The goal of the surface cluster formation process is to isolate the visible portion of each distinct three dimensional object's surface, so that later stages of the scene analysis can associate a model with the surface cluster.
The primary input into the process is the set of surface hypotheses produced as output of the processes described in Chapter 4. The surface hypotheses are linked by adjacency, and relative surface orientation at the boundaries is known.
The output of the process is a set of surface clusters hierarchically linked by inclusion, with each consisting of a set of surface patches. Though the surface cluster is not closed (i.e. it is missing the back side), it defines a solid bounded in front by the visible surfaces.
The surface cluster formation process is closely linked to the model structure known as the ASSEMBLY, which is defined in Chapter 7. The ASSEMBLY is a model of a three dimensional solid and is composed of SURFACEs or recursively defined subcomponents. Properties we would like the surface cluster formation process to have are:
The process of creating the surface clusters has three steps:
The algorithm is conservative, in that it
tries to avoid splitting the smallest model ASSEMBLYs between
surface clusters at the price of creating clusters containing several
ASSEMBLYs.
Splitting an object between several different surface clusters would be
catastrophic because it asserts that the segregated components are unrelated.
Creating clusters larger than single objects is mainly an annoyance, because
the rest of the recognition process then has more work to identify the objects.
Determining Surface Connectivity
The segmented surface image can be thought of as a graph, where the nodes of the graph represent the surface patches and the arcs of the graph represent surface adjacency. These arcs will be labeled as connecting or segmenting, according to criteria based on boundary type and configuration. The connection criteria are simple and logical, except for a laminar surface case (described shortly) and are based on obvious three dimensional properties of surface connectivity and object depth ordering. Splitting the graph at segmenting boundaries partitions the scene into sets of connected surfaces - forming the primitive surface clusters.

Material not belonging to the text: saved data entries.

Estimates, from a fitted model

# ML-estimated thermal conductivity [W/(m K)]
BiS | 0.94
La6Ag3S10I | 0.84
Cu7.3Ag0.7GeS6 | 0.75
Hf3S3Sb4 | 8.6
TiFeSb0.2P0.8 | 6.0
ZrW3O8 | 6.0
Zn2Au3Cl13 | 1.11
ZnTiSe3 (space group P6_3/mmc) | 1.11
S12Sn3Tb4 | 1.15
Yb3Fe5O12 | 5.2
Na2Y2Bi3B3Se13 | 0.59
TmPtSb | 3.01
InPS3 (space group R-3) | 1.67
Cu0.88Ag0.06Ge0.04PbTe2 | 0.81
Ca2Nb3Sb3Ga4S11 | 1.14
Rb2Ge2O5 | 2.06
ML estimates for materials that may not exist:

ML-r²SCAN predicts that Na3Si(NO3)F6 (space group P63/mmc) has an estimated band gap of 3.9 eV.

Properties predicted by machine learning for real and hypothetical materials (not first-principles results).

Calculations on B2Fe5Sc2Si [Pm, monoclinic] with ML-r²SCAN yield an ω_p of 1.9 eV.
Calculations on Ag3Ba2CuGa4 [P-4m2, tetragonal] with ML-r²SCAN yield an ω_p of 4.3 eV.
Calculations on Al3Pt2Sr [P6/mmm, hexagonal] with ML-r²SCAN yield an ω_p of 5.1 eV.
Calculations on IrMgSn3 [C2/m, monoclinic] with ML-r²SCAN yield an ω_p of 3.4 eV.
With ML-r²SCAN, we obtain for Sr6Al22Zn36In9 [R-3m] an ω_p of 3.6 eV.
With ML-r²SCAN, we obtain for Nb3Sb2Se [Immm, orthorhombic] an ω_p of 3.6 eV.
Calculations on AlFe4GaLa2 [Amm2, orthorhombic] with ML-r²SCAN yield an ω_p of 2.3 eV.
With ML-r²SCAN, we obtain for AuCo5 [P4/mmm, tetragonal] an ω_p of 6.5 eV.
With ML-r²SCAN, we obtain for AlB8Mn3 [R3m, rhombohedral] an ω_p of 2.0 eV.
Calculations on LiSbSc [P4/nmm, tetragonal] with ML-r²SCAN yield an ω_p of 2.0 eV.
With ML-r²SCAN, we obtain for As4Ge6Ti [P-6m2, hexagonal] an ω_p of 1.9 eV.
Calculations on Ti2Mn2Cu6AgPt [Pmm2] with ML-r²SCAN yield an ω_p of 3.1 eV.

We assume that the modeled objects are segmented into subcomponents at chains of connected concave boundaries. As concave model boundaries are observed as concave image boundaries, the latter are potentially segmenting. In Figure 5.1 part (a), the concave boundary is truly segmenting.
Further, distinct objects are often on opposite sides of concave surface orientation boundaries. For example, a block sitting on a table has concave boundaries isolating it from the table. Nameable subcomponents of natural objects often fit flushly with concave boundaries, as in the nose-to-face junction. Because the boundary is concave, it is indeterminate whether the two surfaces are joined or merely in contact. Moreover, it is usually impossible to tell which surface passes underneath the other past the point of the observed concave boundary. So, the conservative approach suggests that this boundary causes a segmenting arc. Assuming concave boundaries necessarily imply segmentation leads to contradictions as seen in Figure 5.1 part (b), where there is no reasonable shape boundary at point X to continue segmentation. If there are other connections between the two surfaces that do not involve a segmenting boundary, then the final surface cluster will include both surfaces.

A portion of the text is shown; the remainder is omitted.